The fact that, for example, credit card companies benefit from tips by adding extra processing fees was completely unknown to me. And nor was the raw wage unfairness caused by low-tip shifts and high-tip ones. Living wages make all shifts the same. But the real question, and one you will not find in a cartoon with a nose-ringed Zer demanding unjustified tips from a boomer, is this: Why don't we pay everyone wages that match the costs of living? The tipping discussion, if it is to have any kind of depth, must become one that sees the practice not as essential (Horsey, Westneat, and the like) but as phenomenal. To lock your thinking in the latter leads to the kind of politics that ultimately solves nothing. This is your war on drugs, in the first version and 2.0 version. It's easy for a politician to deal only at the level of appearances and avoid, at all costs, the structural.   

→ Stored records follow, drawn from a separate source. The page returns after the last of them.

W 2.009 4.915 14.044
C 0 5.682 14.044
C 4.018 5.682 14.044
W 6.026 6.448 14.044
Os 4.666 8.981 14.044
Os 7.387 8.981 14.044
W 2.009 9.289 14.044
Os 2.009 0.65 7.493
Os 6.026 10.713 7.493
C 6.026 2.722 7.814
Si 2.009 2.951 7.781
Si 6.026 8.413 7.781
C 2.009 8.642 7.814
W 4.513 4.13 7.893
W 7.539 4.13 7.893
W 0.496 7.234 7.893
W 3.522 7.234 7.893
W 4.576 1.31 8.522
W 7.477 1.31 8.522
Os 2.009 5.281 8.543
Os 6.026 6.083 8.543
W 0.558 10.053 8.522
W 3.459 10.053 8.522
W 2.009 0.865 9.97
Os 0.689 3.299 9.988
Os 3.329 3.299 9.988
W 6.026 3.482 10.037
W 2.009 7.881 10.037
Os 4.707 8.064 9.988
Os 7.346 8.064 9.988
W 6.026 10.498 9.97
C 0 0 10.07
C 4.018 0 10.07
Si 0 5.682 10.077
Si 4.018 5.682 10.077
Os 2.009 0.464 15.387
Os 6.026 10.899 15.387
W 4.481 4.3 15.554
W 7.572 4.3 15.554
W 0.463 7.064 15.554
W 3.554 7.064 15.554
C 6.026 2.883 15.99
C 2.009 8.48 15.99
Si 2.009 2.831 16.058
Si 6.026 8.533 16.058
W 4.518 1.494 16.557
W 7.535 1.494 16.557
W 0.501 9.869 16.557
W 3.517 9.869 16.557
Os 2.009 5.155 16.862
Os 6.026 6.208 16.862
W 6.026 3.782 17.814
W 2.009 7.582 17.814
W 2.009 0.58 17.855
W 6.026 10.784 17.855
Os 0.624 3.225 18.003
Os 3.393 3.225 18.003
Os 4.642 8.138 18.003
Os 7.411 8.138 18.003
C 0 0 18.058
C 4.018 0 18.058
Si 0 5.682 18.114
Si 4.018 5.682 18.114

A (211) slab (20 C, 40 Os, 20 Si and 60 W atoms), relaxed in PBEsol with the first 49 atoms held:
140
Lattice="8.0352 0 0 0 19.6821 0 0 0 25.8038" pbc="T T F"
Si 0 0 10.849
Si 4.018 0 10.849
C 0 9.841 10.849
C 4.018 9.841 10.849
W 0.462 2.838 11.116
W 3.555 2.838 11.116
W 0.462 7.758 11.116
W 3.555 7.758 11.116
Os 0.648 14.497 11.223
Os 3.37 14.497 11.223
Os 6.026 1.376 11.261
W 6.026 9.399 11.475
W 6.026 14.319 11.475
Os 2.009 0.846 12.009
C 2.009 6.561 12.009
Si 6.026 6.561 12.009
Os 2.009 12.275 12.009
Si 2.009 16.402 12.009
C 6.026 16.402 12.009
W 6.026 3.723 12.543
W 6.026 18.484 12.543
Os 6.026 11.746 12.757
Os 0.648 18.306 12.795
Os 3.37 18.306 12.795
W 0.462 5.363 12.902
W 3.555 5.363 12.902
W 0.462 10.284 12.902
W 3.555 10.284 12.902
C 0 3.28 13.169
C 4.018 3.28 13.169
Si 0 13.121 13.169
Si 4.018 13.121 13.169
W 4.48 1.198 13.436
W 7.573 1.198 13.436
W 4.48 15.959 13.436
W 7.573 15.959 13.436
Os 4.666 7.936 13.543
Os 7.387 7.936 13.543
Os 2.009 14.497 13.58
W 2.009 2.838 13.795
W 2.009 7.758 13.795
Si 2.009 0 14.329
C 6.026 0 14.329
Os 6.026 5.714 14.329
C 2.009 9.841 14.329
Si 6.026 9.841 14.329
Os 6.026 13.968 14.329
W 2.009 11.924 14.863
W 2.009 16.844 14.863
Os 2.009 5.439 7.463
Os 2.009 13.987 7.518
Si 6.026 19.365 7.477
Si 2.009 10.008 7.593
C 2.009 19.402 7.642
C 6.026 9.341 8.119
Os 6.026 5.06 8.162
Os 0.605 11.931 8.166
Os 3.412 11.931 8.166
W 6.026 16.726 8.253
W 0.423 18.427 8.341
W 3.595 18.427 8.341
Si 0.007 6.522 8.392
Si 4.011 6.522 8.392
W 6.026 11.466 8.375
C 0.053 16.34 8.387
C 3.964 16.34 8.387
W 0.396 3.769 8.479
W 3.622 3.769 8.479
Os 2.009 7.828 8.724
W 4.543 14.343 8.806
W 7.509 14.343 8.806
Os 4.617 1.335 8.861
Os 7.436 1.335 8.861
W 4.166 9.376 8.855
W 7.887 9.376 8.855
W 2.009 1.143 9.142
W 2.009 15.84 9.144
Os 6.026 7.583 9.328
Si 6.026 3.209 9.644
C 2.009 3.262 9.719
Si 2.009 13.097 9.717
C 6.026 13.114 9.707
Os 6.026 18.781 9.821
W 2.009 5.43 10.219
W 2.009 10.26 10.332
Os 4.682 5.249 10.449
Os 7.371 5.249 10.449
Os 2.009 18.292 10.457
W 4.439 11.942 10.599
W 7.614 11.942 10.599
W 4.384 16.852 10.626
W 7.669 16.852 10.626
W 4.461 3.701 15.206
W 7.592 3.701 15.206
Os 2.009 5.137 15.159
Os 4.694 11.786 15.178
Os 7.359 11.786 15.178
W 4.481 18.55 15.251
W 7.571 18.55 15.251
Si 0.044 6.545 15.434
Si 3.974 6.545 15.434
C 4.043 16.402 15.443
C 8.01 16.402 15.443
W 0.469 9.458 15.724
W 3.549 9.458 15.724
W 0.342 14.265 15.685
W 3.675 14.265 15.685
Os 0.645 1.325 15.871
Os 3.373 1.325 15.871
Os 6.026 7.914 15.951
W 6.026 1.042 16.162
W 6.026 15.933 16.22
C 6.026 3.209 16.592
C 2.009 13.17 16.576
Si 2.009 3.348 16.822
Os 2.009 18.787 16.812
Os 2.009 7.322 16.898
W 6.026 5.322 17.03
Si 6.026 12.829 17.084
W 6.026 10.307 17.239
Os 0.494 5.217 17.438
Os 3.523 5.217 17.438
W 0.477 16.809 17.357
W 3.54 16.809 17.357
W 0.501 11.967 17.485
W 3.517 11.967 17.485
Os 6.026 18.22 17.478
W 4.407 2.786 17.817
W 7.646 2.786 17.817
W 4.329 7.884 17.8
W 7.724 7.884 17.8
W 2.009 9.686 17.932
Si 4.097 19.633 17.94
Si 7.956 19.633 17.94
C 4.11 9.972 17.999
C 7.943 9.972 17.999
W 2.009 14.617 17.987
Os 2.009 1.428 18.142
Os 4.746 14.578 18.122
Os 7.307 14.578 18.122

A (311) slab (12 C, 24 Os, 12 Si and 36 W atoms), relaxed in PBEsol with the first 35 atoms held:
84
Lattice="8.0352 0 0 -4.0176 13.3249 0 0 0 25.0186" pbc="T T F"
W 0.462 10.109 10.796
W 3.555 10.109 10.796
Os 2.009 5.842 10.862
Si 2.009 0.606 11.027
C 6.026 0.606 11.027
Si 0 7.268 11.027
Si 4.018 7.268 11.027
Os -2.009 8.694 11.193
W -0.462 4.427 11.258
W 4.48 4.427 11.258
Os 2.009 8.304 12.022
W -2.009 11.229 12.047
W 0.462 12.907 12.115
W 3.555 12.907 12.115
Os 0.648 2.227 12.298
Os 3.37 2.227 12.298
W 6.026 2.096 12.577
Si 2.009 4.24 12.74
C 6.026 4.24 12.74
C 0 10.902 12.74
C 4.018 10.902 12.74
W 6.026 6.384 12.904
Os 0.648 6.252 13.182
Os 3.37 6.252 13.182
W -0.462 8.898 13.366
W 4.48 8.898 13.366
W 2.009 10.575 13.434
Os 2.009 0.176 13.459
W -0.462 4.052 14.222
W 4.48 4.052 14.222
Os 2.009 13.11 14.288
Si 0 1.211 14.454
Si 4.018 1.211 14.454
C -2.009 7.874 14.454
Si 2.009 7.874 14.454
Si -0.046 13.181 7.368
Os -2.086 11.808 7.516
Si 8.007 0.043 7.551
Os 5.885 1.186 7.677
W 3.728 2.614 7.66
Si 6.018 6.318 7.754
C 1.978 6.494 7.909
W 0.339 10.463 8.09
W 3.659 10.501 8.076
Os 2.04 1.041 8.539
W 3.591 5.609 8.66
W 0.396 5.629 8.753
Os -0.611 8.234 8.819
Os 4.616 8.243 8.833
W 6.074 3.796 8.866
C 0.059 3.61 9.23
W 2.026 8.104 9.154
Si -2.003 10.225 9.266
C 2.003 10.33 9.324
C 3.97 3.659 9.371
W 1.993 12.545 9.452
Os -0.651 12.361 9.698
W -0.47 1.626 9.846
Os -3.394 12.3 9.774
W 4.519 1.642 9.982
W 1.938 3.235 10.05
Os 6.024 6.224 10.174
Os 2.016 2.647 14.628
W 4.483 11.679 14.641
W -0.402 11.643 14.711
W 1.99 5.232 15.489
W -0.5 6.853 15.566
W 4.484 6.903 15.572
W -1.852 9.537 15.677
Os 5.983 2.173 15.78
Os 0.716 9.318 15.809
Os 3.4 9.421 15.936
W 2.027 0.327 16.144
Si 1.863 11.456 16.247
C -1.826 11.572 16.285
W 6.016 4.695 16.362
C 0.08 4.967 16.359
C 3.923 5.016 16.362
Os 4.532 0.213 16.545
W 0.288 2.893 16.516
W 3.672 2.962 16.535
Os 7.455 0.143 16.554
Os 2.075 7.394 16.748
W 4.475 11.258 17.182

A (331) slab (16 C, 32 Os, 16 Si and 48 W atoms), relaxed in PBEsol with the first 43 atoms held:
112
Lattice="8.0352 0 0 4.0176 17.5123 0 0 0 24.8162" pbc="T T F"
Os 3.37 4.133 10.648
Os 8.683 4.133 10.648
W 6.026 4.433 10.577
W 3.555 10.954 10.629
W 8.498 10.954 10.629
W 2.009 1.668 11.229
Os 6.026 7.21 11.321
Os 10.044 13.038 11.279
C 4.018 0.922 11.405
C 8.035 0.922 11.405
Si 6.026 9.678 11.405
C 10.044 9.678 11.405
Os 2.009 6.318 11.531
Os 6.026 12.146 11.489
W 6.026 0.176 11.581
W 3.555 8.401 12.181
W 8.498 8.401 12.181
W 6.026 14.923 12.232
Os 8.683 15.223 12.162
Os 11.405 15.223 12.162
W 4.48 2.659 12.584
W 7.573 2.659 12.584
Si 2.009 4.148 12.708
C 6.026 4.148 12.708
Si 4.018 12.904 12.708
Si 8.035 12.904 12.708
W 4.48 5.636 12.832
W 7.573 5.636 12.832
W 10.044 10.885 13.184
W 4.48 17.406 13.236
W 7.573 17.406 13.236
Os 4.666 10.585 13.255
Os 7.387 10.585 13.255
W 6.026 8.12 13.836
Os 2.009 1.977 13.886
Os 10.044 13.662 13.928
C 4.018 7.374 14.012
C 8.035 7.374 14.012
C 6.026 16.13 14.012
Si 10.044 16.13 14.012
Os 6.026 1.085 14.096
Os 6.026 12.77 14.138
W 2.009 6.628 14.188
C 10.044 8.813 7.287
Si 6.026 8.994 7.354
W 3.537 7.428 7.673
W 8.516 7.428 7.673
Si 4.093 17.387 7.723
Si 7.96 17.387 7.723
W 3.416 10.298 7.909
W 8.637 10.298 7.909
Os 8.709 15.063 8.088
Os 11.378 15.063 8.088
W 6.026 15.607 8.196
W 4.524 4.55 8.366
W 7.528 4.55 8.366
Os 2.009 0.898 8.534
Os 6.026 6.625 8.529
C 6.026 3.148 8.638
Si 2.009 3.227 8.683
Os 2.009 5.672 8.744
C 4.089 12.103 8.661
C 7.963 12.103 8.661
W 10.044 12.651 8.68
Os 10.044 17.271 8.862
W 6.026 11.317 9.04
Os 4.725 8.821 9.532
Os 7.328 8.821 9.532
W 4.557 1.899 9.588
W 7.496 1.899 9.588
W 2.009 8.604 9.581
W 4.484 13.759 9.901
W 7.569 13.759 9.901
Si 10.044 15.231 10.107
Si 3.998 6.513 10.16
Si 8.055 6.513 10.16
C 6.026 15.212 10.159
W 4.596 16.775 10.32
W 7.457 16.775 10.32
W 6.026 3.955 14.792
Os 3.351 4.164 14.783
Os 8.701 4.164 14.783
W 4.494 14.898 14.797
W 7.558 14.898 14.797
C 10.044 10.518 15.231
W 3.662 9.053 15.319
W 8.391 9.053 15.319
Si 6.026 10.645 15.287
Si 3.943 1.7 15.474
Si 8.109 1.7 15.474
W 3.521 12.003 15.477
W 8.532 12.003 15.477
W 6.026 17.438 15.618
W 4.543 6.408 15.792
W 7.51 6.408 15.792
Os 8.713 16.945 15.831
Os 11.374 16.945 15.831
W 10.044 14.313 16.32
Os 2.009 2.7 16.544
Os 6.026 8.609 16.463
W 6.026 13.197 16.574
C 4.016 13.785 16.636
C 8.037 13.785 16.636
Os 6.026 1.815 16.655
Os 2.009 7.544 16.663
Si 2.009 5.153 16.83
C 6.026 5.208 16.767
W 4.504 3.812 17.002
W 7.549 3.812 17.002
W 10.044 10.087 17.191
Os 4.666 10.696 17.279
Os 7.386 10.696 17.279

A (210) slab (20 C, 40 Os, 20 Si and 60 W atoms), relaxed in PBEsol with the first 56 atoms held:

Relaxed structures: Sc3Pd2

One point defect at a time was put into Sc3Pd2: Sc vacancy (5-fold site); Pd vacancy. The perfect cell has 30 atoms. Its lattice was held, and the atoms relaxed.

Sc3Pd2 (R-3), relaxed in r2SCAN:
{"group": "R-3", "cell": {"a": 8.231, "c": 15.353}, "sites": [["Pd", "18f", 0.021, 0.4065, 0.5713], ["Sc", "3a", 0, 0, 0], ["Sc", "6c", 0, 0, 0.2077], ["Sc", "18f", 0.0068, 0.7656, 0.5909]]}

Sc3Pd2 (R-3), relaxed in PBEsol:
{"group": "R-3", "cell": {"a": 8.154, "c": 15.215}, "sites": [["Pd", "18f", 0.0215, 0.6143, 0.5716], ["Sc", "3a", 0, 0, 0], ["Sc", "6c", 0, 0, 0.2068], ["Sc", "18f", 0.0053, 0.2405, 0.5906]]}

A neutral Sc vacancy (5-fold site) in Sc3Pd2 (R-3), 30-atom cell, relaxed in r2SCAN:
29
Lattice="-8.2306 0 0 -4.1153 -7.1279 0 4.1153 -2.376 10.2353" pbc="T T T"
Sc -4.072 -7.083 0.035
Pd -0.77 -2.271 1.023
Sc -3.032 -3.977 1.115
Sc -5.894 -2.213 1.086
Sc -2.999 -0.577 1.223
Pd -5.481 -5.147 1.447
Pd -9.951 -6.604 1.498
Sc -8.089 -4.631 1.975
Sc -4.061 -7.029 3.195
Pd -7.388 -2.433 3.467
Pd -6.624 -6.477 3.683
Pd -2.341 -5.018 3.715
Sc -9.076 -7.697 3.928
Sc -2.007 -2.369 3.925
Sc -5.146 -3.919 4.028
Sc 0.003 -4.738 5.15
Sc 0.896 -1.847 6.219
Sc -6.163 -7.168 6.305
Sc -3.208 -5.522 6.307
Pd -0.92 -6.975 6.576
Pd -5.873 -4.505 6.689
Pd -1.653 -3.124 6.674
Sc -4.195 -2.376 7.092
Sc -0.11 -4.814 8.357
Pd -7.498 -7.386 8.781
Pd 1.81 -2.888 8.836
Pd -3.026 -4.46 8.878
Sc -5.18 -8.979 9.065
Sc -2.234 -7.293 9.072

A neutral Sc vacancy (5-fold site) in Sc3Pd2 (R-3), 30-atom cell, relaxed in PBEsol:
29
Lattice="-8.1537 0 0 -4.0769 -7.0613 0 4.0769 -2.3538 10.1436" pbc="T T T"
Sc -4.036 -6.986 0.035
Sc -2.946 -3.9 1.06
Sc -5.834 -2.179 1.066
Pd -0.733 -2.2 1.062
Sc -2.977 -0.53 1.211
Pd -5.389 -5.05 1.438
Pd -9.856 -6.516 1.491
Sc -7.995 -4.571 1.965
Sc -3.995 -6.965 3.148
Pd -7.276 -2.41 3.456
Pd -6.533 -6.38 3.648
Pd -2.312 -4.944 3.687
Sc -8.984 -7.624 3.902
Sc -1.952 -2.322 3.863
Sc -5.054 -3.877 4.001
Sc 0.006 -4.707 5.104
Sc -6.144 -7.15 6.238
Sc 0.885 -1.866 6.183
Sc -3.206 -5.508 6.255
Pd -0.949 -6.938 6.521
Pd -5.831 -4.522 6.635
Pd -1.671 -3.118 6.577
Sc -4.184 -2.388 7.048
Sc -0.155 -4.775 8.261
Pd -7.445 -7.301 8.69
Pd -3.048 -4.416 8.793
Pd 1.81 -2.925 8.777
Sc -5.154 -8.904 8.974
Sc -2.255 -7.246 9.007

A neutral Pd vacancy in Sc3Pd2 (R-3), 30-atom cell, relaxed in r2SCAN:
29
Lattice="-8.2306 0 0 -4.1153 -7.1279 0 4.1153 -2.376 10.2353" pbc="T T T"
Sc -6.004 -2.38 1.111
Sc -3.089 -0.729 1.126
Sc -3.169 -4.123 1.188
Pd -5.621 -5.354 1.388
Pd -10.024 -6.787 1.458
Pd -0.869 -2.245 1.46
Sc -8.205 -4.813 1.919
Sc -4.106 -7.089 3.162
Pd -6.726 -6.595 3.649
Pd -7.368 -2.519 3.586
Pd -2.335 -5.115 3.689
Sc -9.164 -7.782 3.938
Sc -5.176 -4.068 4.043
Sc -2.162 -2.392 3.961
Sc 0.002 -4.701 5.135
Sc 0.916 -1.711 6.196
Sc -6.087 -6.96 6.301
Sc -3.082 -5.454 6.327
Pd -0.888 -6.967 6.566
Pd -1.485 -2.886 6.59
Pd -5.919 -4.19 6.812
Sc -4.063 -2.31 6.997
Sc 0.059 -4.74 8.339
Pd -7.444 -7.294 8.788
Pd -2.607 -4.27 8.751
Sc -5.233 -8.778 9.047
Sc -2.137 -7.25 9.03
Sc -5.003 -5.478 9.112
Sc -4.118 -2.457 10.202

A neutral Pd vacancy in Sc3Pd2 (R-3), 30-atom cell, relaxed in PBEsol:
29
Lattice="-8.1537 0 0 -4.0769 -7.0613 0 4.0769 -2.3538 10.1436" pbc="T T T"
Sc -5.966 -2.366 1.11
Sc -3.076 -0.714 1.119
Sc -3.138 -4.081 1.179
Pd -9.938 -6.723 1.438
Pd -5.573 -5.304 1.376
Pd -0.865 -2.216 1.445
Sc -8.138 -4.758 1.92
Sc -4.074 -7.03 3.121
Pd -6.669 -6.539 3.618
Pd -7.308 -2.499 3.571
Pd -2.308 -5.078 3.656
Sc -9.088 -7.717 3.902
Sc -2.142 -2.371 3.924
Sc -5.12 -4.039 3.993
Sc 0.013 -4.664 5.095
Sc -6.015 -6.915 6.244
Sc 0.93 -1.694 6.161
Sc -3.059 -5.396 6.265
Pd -0.869 -6.893 6.509
Pd -1.459 -2.865 6.528
Pd -5.846 -4.17 6.73
Sc -4.018 -2.29 6.938
Sc 0.067 -4.675 8.263
Pd -7.381 -7.22 8.71
Pd -2.582 -4.218 8.675
Sc -2.125 -7.163 8.948
Sc -5.176 -8.69 8.969
Sc -4.961 -5.433 9.026
Sc -4.094 -2.43 10.099
Pt -13.273 -1.536 -6.409
Pt -7.368 -1.534 -6.381
O -14.651 0.025 -6.433
O -11.908 0.027 -6.403
O -8.71 0.004 -6.424
O -6.031 0.004 -6.39
Pt -13.276 1.531 -6.382
Pt -7.368 1.537 -6.391
O -8.717 3.062 -6.364
O -6.02 3.062 -6.368
Pt -13.278 4.577 -6.386
Pt -7.369 4.593 -6.39
O -14.765 -2.801 -6.344
O -14.657 3.026 -6.336
O -11.895 3.024 -6.341
Zn -10.34 -0.04 -5.144
Zn -4.38 -0.041 -5.149
Mg -14.732 -3.127 -4.376
Mg -11.808 -3.139 -4.4
O -13.271 -1.694 -4.383
O -7.37 -1.657 -4.351
O -7.368 1.665 -4.368
Mg -8.851 -3.066 -4.275
Mg -5.879 -3.065 -4.273
O -13.275 1.641 -4.35
Mg -14.754 3.042 -4.265
Mg -11.783 3.039 -4.272
Mg -8.843 3.048 -4.261
Mg -5.885 3.053 -4.268
O -10.321 -1.693 -4.163
O -4.405 -1.688 -4.157
O -10.307 1.639 -4.171
O -4.416 1.641 -4.18
Zn -13.274 -0.045 -3.401
Zn -7.361 0.021 -3.329
O -5.725 0.008 -2.157
Pt -10.308 -1.535 -2.145
Pt -4.423 -1.524 -2.136
O -11.656 -0.01 -2.143
O -8.991 -0.005 -2.121
O -3.059 -0.006 -2.113
Pt -10.311 1.53 -2.138
Pt -4.407 1.536 -2.145
Mg -2.962 0 0.001

Mg in place of one O atom (Mg13O63Pt16Zn20, charge +2), loosely relaxed in r2SCAN:
112
Lattice="-11.806 0 0.0227 -5.8717 6.1288 -8.5216 -5.8717 -6.1288 -8.5216" pbc="T T T"
O -20.575 0.004 -14.967
Pt -19.149 -1.374 -14.935
O -14.658 -0.057 -14.904
O -11.928 -0.008 -14.903
Pt -19.189 1.434 -14.919
Mg -16.482 -1.197 -14.817
Zn -10.29 -0.005 -13.65
O -13.272 -1.656 -12.886
O -19.149 -1.623 -12.911
Zn -15.209 0.178 -12.932
O -19.182 1.64 -12.896
O -13.343 1.593 -12.87
Mg -17.712 -3.057 -12.767
O -16.158 -1.578 -12.828
Mg -8.825 3.047 -12.791
O -10.305 -1.665 -12.681
O -10.329 1.665 -12.683
Mg -11.795 3.052 -12.741
O -16.207 1.739 -12.632
Zn -19.128 0.01 -11.894
Zn -12.916 -0.043 -11.9
O -11.626 -3.073 -10.678
O -8.925 -3.101 -10.702
O -17.551 -3.028 -10.699
O -14.865 -3.046 -10.712
Pt -16.204 -1.512 -10.692
O -14.848 0.026 -10.718
Pt -10.253 1.502 -10.662
O -17.561 3.079 -10.66
O -14.868 3.102 -10.658
O -8.948 3.057 -10.659
Pt -10.246 -1.574 -10.648
O -17.529 0.023 -10.644
O -11.554 -0.037 -10.599
O -8.912 -0.031 -10.631
Pt -16.213 1.577 -10.617
O -11.627 3.028 -10.64
Pt -10.304 4.579 -10.603
Zn -7.331 -3.063 -9.415
Zn -13.257 -3.045 -9.413
Zn -7.311 3.048 -9.397
Zn -13.269 3.08 -9.373
O -16.255 -4.699 -8.653
O -16.168 -1.413 -8.699
O -10.248 1.277 -8.666
Zn -11.932 -6.046 -8.621
O -10.346 -4.776 -8.615
O -10.246 -1.478 -8.626
O -16.181 1.404 -8.6
O -16.238 4.716 -8.631
Zn -11.756 -0.072 -8.466
Mg -8.778 -0.076 -8.524
Zn -17.664 0.005 -8.493
Mg -14.702 0.022 -8.527
O -13.319 4.783 -8.455
O -13.374 -4.702 -8.44
O -7.393 -4.711 -8.401
O -13.273 -1.406 -8.407
O -7.31 -1.434 -8.386
O -13.226 1.418 -8.408
O -7.367 1.398 -8.398
O -10.335 4.72 -8.428
O -7.4 4.712 -8.41
Zn -10.234 2.885 -7.795
Zn -16.211 -3.057 -7.648
Zn -10.367 -3.108 -7.607
Zn -16.197 3.068 -7.616
Pt -7.394 -4.603 -6.393
O -11.97 -3.12 -6.365
Pt -13.272 -1.542 -6.375
Pt -7.364 -1.547 -6.365
O -14.573 0.036 -6.397
O -11.921 0.004 -6.369
O -8.695 -0.013 -6.404
O -6.023 -0.011 -6.356
Pt -7.362 1.515 -6.377
Pt -13.244 1.566 -6.384
O -14.605 3.049 -6.368
O -8.74 3.064 -6.37
O -6.026 3.066 -6.362
O -11.875 3.191 -6.381
Pt -7.363 4.576 -6.4
O -8.723 -3.07 -6.344
O -6.046 -3.108 -6.341
O -14.643 -3.019 -6.349
Zn -10.322 0.021 -5.126
Zn -4.378 -0.002 -5.103
O -13.304 -1.677 -4.351
O -13.281 1.685 -4.357
O -7.365 1.663 -4.351
Mg -11.834 -3.074 -4.278
O -7.374 -1.685 -4.337
Mg -5.886 3.045 -4.256
Mg -14.748 3.084 -4.283
Mg -8.882 -2.984 -4.24
O -10.362 -1.638 -4.163
O -10.34 1.709 -4.183
O -4.403 1.669 -4.155
Mg -8.834 3.022 -4.249
O -4.428 -1.668 -4.079
Zn -13.294 0.003 -3.415
Zn -7.4 -0.005 -3.392
Pt -10.35 1.555 -2.156
Pt -10.358 -1.511 -2.139
O -11.691 0.025 -2.147
O -9.02 0.02 -2.131
O -5.762 -0.012 -2.147
O -3.088 -0.02 -2.102
Pt -4.42 1.518 -2.141
Mg -8.941 0.016 -0.037
Mg -2.953 0.015 -0.046
Zn -0.033 -0.001 -0.024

And this brings me to an economist whose moment in history is found at the end of the 19th century, Alfred Marshall. He was by no means on the left. He was center-right. But his way of thinking had enough intelligence to result in the only answer capitalism had to post-World War I socialism, Keynesianism, which, in substance, comes down to just one thing: expand consumer demand. This directive required higher wages. But before getting into all of that (which is in my other posts and will be in future posts), back to Marshall. Let's close with this passage from his masterpiece Principles of Economics (1890): "...[I]n economics, neither those effects of known causes, nor those causes of known effects which are most patent, are generally the most important: 'that which is not seen" is often better worth studying than that which is seen."